Watching the show in front of me I barely noticed a young buck that worked into the clearing, he was watching the same show and seemed curious about the events taking place as well. A few minutes passed and the young buck began to harass the doe as well. He chased her further into the clearing and the coyote finally lost interest and wandered off into the tall grass. Content with the show in front of me only two hundred yards away I was happy to watch the young eight point pursue the doe. Silently I sat in my blind watching through binoculars the display. After just a short time, from the same creek crossing, appeared a great mature buck. A heavy bodied deer with a swollen neck and glistening antlers. With the shake of his head and a low grunt he moved off the younger deer without any confrontation. The buck jogged over to the doe in the clearing and before he could reach her she pinned her ears and moved away. In frustration the seasoned buck walked stiff legged to an eight foot tall red cedar tree nearby and began to rub and thrash it with his antlers and forehead gland.

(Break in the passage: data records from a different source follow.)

Computed values

Task: estimate the vdW-DF2 result for ordered Mg₁.₅Cd₀.₅IrSi [Cm, #8].
Answer: density of states within about 0.4 eV of the Fermi level 0.226 states/eV per atom

Task: estimate the r²SCAN+rVV10 result for Nb₈FeS₉ [R3m, #160] (two dopants in close proximity).
Answer: density of states within about 0.4 eV of the Fermi level 0.556 states/eV per atom, spin polarisation near the Fermi level -12.61 %, net spin moment of the cell 5.49 μB and largest spin moment on one atom 3.152 μB

Task: estimate the HISS+SOC result for SrPd₂Sb [Pnma, #62].
Answer: density of states within about 0.4 eV of the Fermi level 0.217 states/eV per atom

Q: What does OFR2 give for Zr2TaVNb12 [Imm2]?
A: The density of states within about 0.4 eV of the Fermi level is 1.473 states/eV per atom.

Task: estimate the DFT (r2SCAN) result for a neutral Al monovacancy (11-fold site) in Mn₂Al₅ [R-3m, #166] (28-atom supercell).
Answer: density of states within about 0.4 eV of the Fermi level 0.639 states/eV per atom

Task: estimate the OFR2 result for Ge at the Al position in NbCo₃Al₂ [P4/mmm, #123] (1 out of 8).
Answer: density of states within about 0.4 eV of the Fermi level 0.537 states/eV per atom

Task: estimate the rev-vdW-DF2 result for Zr₅CoPb₃ [P6₃/mcm, #193].
Answer: density of states within about 0.4 eV of the Fermi level 0.908 states/eV per atom

Task: estimate the DFT-PBEsol result for H at the O position in pyrite-type iridium oxide (3.12% H doping).
Answer: density of states within about 0.4 eV of the Fermi level 0.581 states/eV per atom

Task: estimate the DFT-PBEsol result for Ru at the Ir position in BaIr₂Ga₉ [P6/mmm, #191] (1 out of 4).
Answer: density of states within about 0.4 eV of the Fermi level 0.208 states/eV per atom

Task: estimate the HISS result for Zr at the Sn position in NiAs-type IrSn [P6₃/mmc, #194] (12.5% Zr doping).
Answer: density of states within about 0.4 eV of the Fermi level 0.330 states/eV per atom

Task: estimate the DFT (r2SCAN) result for Pd₂Sn [Pnma, #62].
Answer: density of states within about 0.4 eV of the Fermi level 0.331 states/eV per atom

Q: What does hybrid DFT (HSE06) give for neutral Cu on the Si site (3-fold site) in Ca₂LaCu₄Si₄ [Immm, #71] (33-atom supercell)?
A: The density of states within about 0.4 eV of the Fermi level is 0.336 states/eV per atom.

Q: What does hybrid DFT (HSE06) give for the neutral C interstitial in Pt₉CuIn₂ [P4/mmm, #123] (24-atom supercell)?
A: The density of states within about 0.4 eV of the Fermi level is 0.490 states/eV per atom.

Task: estimate the DFT (r2SCAN) result for La₃YPo₄ [Pm-3m, #221].
Answer: density of states within about 0.4 eV of the Fermi level 0.736 states/eV per atom and highest zone-centre vibration of the computed cell 133.8 cm⁻¹

Q: What does hybrid DFT (HSE06) give for Ga at the Si position in Ca₄Al₃Si [Pmm2, #25] (1 out of 4)?
A: The density of states within about 0.4 eV of the Fermi level is 0.431 states/eV per atom.

Task: estimate the BEEF-vdW result for a neutral B vacancy in YbPt2B [P6222] (36-atom cell).
Answer: density of states within about 0.4 eV of the Fermi level 0.373 states/eV per atom

Task: estimate the hybrid DFT (HSE06) result for a neutral Ge vacancy in Ti3Ta2Ge3 [P63/mcm] (32-atom cell).
Answer: density of states within about 0.4 eV of the Fermi level 0.476 states/eV per atom

Q: What does hybrid DFT (HSE06) give for a neutral Ti monovacancy (11-fold site) in Ti₆CoSe₂ [P31m, #157] (27-atom supercell)?
A: The density of states within about 0.4 eV of the Fermi level is 0.564 states/eV per atom.

Task: estimate the DFT-PBEsol result for Si at the Al position in copper aluminate [I4₁/amd, #141] (1 out of 8).
Answer: density of states within about 0.4 eV of the Fermi level 0.460 states/eV per atom, spin polarisation near the Fermi level -70.13 %, net spin moment of the cell 3 μB and largest spin moment on one atom 0.534 μB

Q: What does r²SCAN+SOC give for a neutral vanadium monovacancy in Hf₂Ti₂VN₅ [R-3m, #166] (40-atom supercell)?
A: The density of states within about 0.4 eV of the Fermi level is 0.414 states/eV per atom.

Task: estimate the DFT (LDA) result for a neutral P monovacancy in K₄PtP₂ [R-3m, #166] (28-atom supercell).
Answer: density of states within about 0.4 eV of the Fermi level 0.682 states/eV per atom

Task: estimate the DFT-PBEsol result for neutral Sc on the Cu site in Sc₂ZrNiCu₂Al₃ [Amm2, #38] (36-atom supercell).
Answer: density of states within about 0.4 eV of the Fermi level 0.710 states/eV per atom

Task: estimate the DFT-PBEsol result for Co3Ru3Ge2Si [P-62m].
Answer: density of states within about 0.4 eV of the Fermi level 1.125 states/eV per atom, spin polarisation near the Fermi level -42.69 % and largest spin moment on one atom 1.380 μB

Q: What does BLYP give for D88 pentatitanium trisilicide?
A: The density of states within about 0.4 eV of the Fermi level is 0.745 states/eV per atom.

In all this excitement it didn't take me long to realize this was the deer I had gotten out of bed early to hunt. Without hesitation I shouldered my 25-06 Weatherby bolt action and found the deer in the scope. I didn't feel comfortable with the shot while the buck chased the doe around, and when he went to work on the tree most of his vitals were covered up by cedar branches. For what was only seconds, but felt like minutes, my heart was pounding and my mouth suddenly went dry. I calmed myself with a deep breathe watching the cedar tree across the clearing shake back and forth through the rifle scope. The deer raised his head for a minute and took a couple steps into the clearing and stopped. This was my chance, and I made short work of it. I squeezed off a confident round, the shot felt good and in the distance I saw a great buck tip over after only a step or two.

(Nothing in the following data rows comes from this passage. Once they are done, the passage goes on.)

Calculated properties

## Cd4HgTe5 (I-4m2)
DFT-PBEsol results
remark: without LO-TO splitting
highest-frequency Γ mode without LO–TO splitting: 157 cm^-1

## MgZnInSn (P3m1)
DFT-HSE06 results
volume per atom: 24.5 Å³ per atom

## rock-salt SrSe (Fm-3m)
LDA (VWN) results
theoretical energy band gap: 2.08 eV
experiment: band gap 3.81 eV (NaCl type, single crystal, 2 K, indirect, X conduction band to Γ valence band)

## hexagonal Hf2CSb (P63/mmc, No. 194)
WC results
remark: doubtful: it includes the strain energy of another functional's geometry
formation energy: -0.84 eV/atom

## GeSb2Te4 (R3m), -1% biaxial strain in the (0001) plane
r2SCAN+rVV10 results
remark: without LO-TO splitting
highest-frequency Γ mode without LO–TO splitting: 191 cm^-1
experiment: GeSb2Te4 (alloy, R-3m): highest zone-centre phonon 172.5 cm⁻¹ (film, Raman scattering at 633 nm)

## rhombohedral Mo3CP2 (R32, No. 155)
OFR2 results
volume per atom: 13.0 Å³ per atom

## monoclinic MgZnHg4Se4Te2 (Cm, No. 8)
DFT-r2SCAN results
remark: doubtful: the gap is so narrow that the bands may be inverted
hole effective mass (harmonic mean over directions): 0.095 m0

## orthorhombic HfNb3Sn2 (Amm2, No. 38)
PET-OMat-S (machine-learned potential) results
remark: without LO-TO splitting
highest-frequency Γ mode without LO–TO splitting: 202 cm^-1

## orthorhombic HfNbTi2C4 (Pmm2, No. 25)
DFT-PBEsol results
bulk modulus B_0: 274 GPa

## hexagonal Ca3Al4Sn2 (P-62m, No. 189)
SCAN+rVV10 results
remark: doubtful
DOS within ~0.2 eV of E_F: 0.295 states/eV per atom

## orthorhombic NiS2 (Pnnm, No. 58), on the lattice of NiSe2
DFT-PBEsol results
lowest optical phonon frequency at Γ (imaginary shown as negative): 71.06 cm^-1

## Hf2N2AtBr (C2/c)
rVV10 results
hole effective mass (harmonic mean over directions): 0.426 m0
polycrystalline shear modulus in the Voigt-Reuss-Hill approximation: 24.07 GPa
Hill-averaged Young's modulus: 60.53 GPa
maximum zone-centre vibrational frequency of the computational cell: 754.3 cm^-1
excess enthalpy over a mechanical mixture of Pmmn HfNAt and Pmmn HfNBr: -3.187 meV per atom
Poisson's ratio (Hill): 0.257

## tetragonal LiLa2AgO2Se2 (P-4m2, No. 115)
MGGAC results
electron effective mass: 0.42 m0

## monoclinic Cd3PbSn2S6 (Pm, No. 6)
DFT-PBEsol results
Debye temperature Θ_D from the average sound velocity: 229.2 K

## YPt (P63/mmc)
DFT (LDA) results
remark: doubtful: it includes the strain energy of another functional's geometry
formation energy: -1.19 eV/atom
experiment: YPt (phase not stated): formation enthalpy -208 kJ/mol (298 K, high temperature calorimetry)

## cubic CaMnCr4Se8 (F-43m, No. 216)
DFT-HSE06 results
maximum site-projected spin moment: 4.559 Bohr magnetons

## monoclinic BeAg2IBr3 (Cm, No. 8)
DFT-r2SCAN results
formation energy: -0.78 eV/atom

## orthorhombic Ge2SiN4 (Imma, No. 74)
DFT-r2SCAN results
lowest optical phonon frequency at Γ (imaginary shown as negative): 183.4 cm^-1
κ_l,avg (300 K): 56.96 W/(m K)
average κ_L at room temperature (isotopically pure): 61.03 W/(m K)

## triclinic C5H3ClN2O2 (P1, No. 1), at 6 GPa
DFT (LDA) results
theoretical energy band gap: 1.80 eV

## EuGe2-type BaSi2, -0.8% uniaxial strain along [11-20]
DFT-HSE06 results
DOS within ~0.2 eV of E_F: 0.224 states/eV per atom
average Fermi velocity: 6.249 10⁵ m/s

## Mg2Zn2S3Te (R3m), +1.5% biaxial strain in the (0001) plane
PBEsol+D3(BJ) results
volume per atom: 22.8 Å³ per atom

## orthorhombic V3Ag (Cmmm, No. 65)
vdW-DF3-opt1 results
theoretical energy band gap: 0.00 eV

## orthorhombic Rb2Au2SeS3 (Amm2, No. 38)
DFT (LDA) results
formation energy: -0.64 eV/atom

## rhombohedral CaZn3O4 (R3m, No. 160)
DFT-PBEsol results
lowest optical phonon frequency at Γ (imaginary shown as negative): 36.76 cm^-1

## tetragonal NaLiCuPS4 (I-4, No. 82), -0.8% biaxial strain in the (001) plane
DFT-PBEsol results
volume per atom: 19.1 Å³ per atom

## PbBrI (R-3m)
r2SCAN+D3(BJ) results
volume per atom: 39.2 Å³ per atom

## orthorhombic Ti2RuSi2 (Immm, No. 71), -0.8% biaxial strain in the (001) plane
PET-OMat-S (machine-learned potential) results
volume per atom: 14.7 Å³ per atom

## tetragonal Mo2Ag2Cu (I4mm, No. 107)
PET-OMat-S (machine-learned potential) results
bulk modulus B_0: 156 GPa

## Al4Se3S2 (C2/m)
MACE-MPA-0 (machine-learned potential) results
remark: without LO-TO splitting
highest-frequency Γ mode without LO–TO splitting: 329 cm^-1

## triclinic Ta4Co7Rh (P-1, No. 2)
DFT-PBEsol results
formation energy: -0.25 eV/atom

## trigonal Pb3Hg3S4Se2 (P3m1, No. 156)
DFT-r2SCAN results
electron effective mass: 0.17 m0

## K2CsOBr (P4/mmm)
DFT-r2SCAN results
hole effective mass (harmonic mean over directions): 0.915 m0
polycrystalline shear modulus in the Voigt-Reuss-Hill approximation: 11.53 GPa
Hill-averaged Young's modulus: 29.05 GPa
elastic stiffness coefficient c11: 44.52 GPa
elastic stiffness coefficient c12: 13.79 GPa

My 2017 buck was on the ground and I couldn't be happier! I had a great hunt, and was blessed with the opportunity at a great deer!
Walking up on my downed trophy deer. |
Deer hunting has been a blessing to me over the years. I hope that one day I am able to pass that blessing onto my family and new deer hunting friends.
Modern Wild Man and my 2017 Kansas buck! |
This years buck is a great tall eight point I had seen a couple of times through the summer and into the fall. He's got a couple unique kickers that really add character to his antlers.
Here is a small kicker growing down from his base toward his right eye. |
Here is a flyer tine from his left base growing back across his head. |
I am grateful for the chance to pursue such a charming and magnificent animal.